July 6, 2004
Alaska Native Heritage Center
Well, after a near-lifetime of avoiding using the word "native" in respect to indigenous people, I am learning that this is the preferred term up here in Alaska.
Yesterday, my colleague Rose and I visited the Alaska Native Heritage Center here in Anchorage. Anyone with a bit of amateur anthropologist (or geographer) in them will love the center. Outdoor replicas of living quarters appear for Alaska's Indians, the Athabascans; for its Eskimo peoples, the Yup'ik and Cup'ik, Inupiaq, and Aleut and Alitiiq; and the Tlingit and related tribes who share the Northwest Coast culture of the Seattle area Indians.
Eskimos apparently entered their half-buried timber homes via tunnels about four feet high, with chambers leading off for food. The tunnels prevented the cold from entering the structure. In Alaska, they did not build igloos (this was a feature of Canadian natives).
The Tlingit structures of cedar are gorgeous and smell wondeful, and the center features a nearby totem pole. The planking of the outside walls is gappy during the summer, allowing ventilation, and swells shut so the sides of the planks shut during winter, keeping the heat in.

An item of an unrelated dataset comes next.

# Output of a DFT surrogate for possibly hypothetical materials (not calculations)

Cs₂SrBr₄ (space group I4/mmm), lithium interstitial | an ML model of the study of a defect (r²SCAN, against HSE06's band edges) (remark: further charges may be stable) | defect formation energy at mid-gap under the most favorable growth conditions: -0.96 eV
a-Si₂₁.₉Mg₁₇.₂O₆₀.₉ | an ML model of a learned potential | density ρ: 2.54 g/cc
ScAg/CdTe (001) interface | ML-DFT (r2SCAN) | energy per unit interface area: -0.52 J/m²
Ni (111)/1L ZrSe₂ junction | ML-r²SCAN+rVV10 | energy per unit area to separate the interface into unrelaxed slabs: 1.33 J/m²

Two aspects of our visit stood out. First, native Alaskan teens serve as guides to the structure, and may be the most charming young people in the 50 states. They really made the visit for me. A young girl named Lisa, with a sweet smile, showed us a tunic her grand-mother made her. Others showed us otter skins, steps to the roof made of notched logs, grass baskets and similar paraphernalia.
Second, I wonder again, as I did in my book An Amateur's Guide to the Planet, about the links of Indonesian Borneo to the rest of the world. In Amateur, I wrote of the links between Borneo and Polynesia to the east and Madagascar to the west. Looking at native Alaskan tribal artifacts, I saw a lot of similarity between baskets, notched log ladders, and communal houses to aspects of Borneo.
Is Borneo the cultural template for most of the Pacific rim? If so, what an incredible sphere of influence for these highland island people.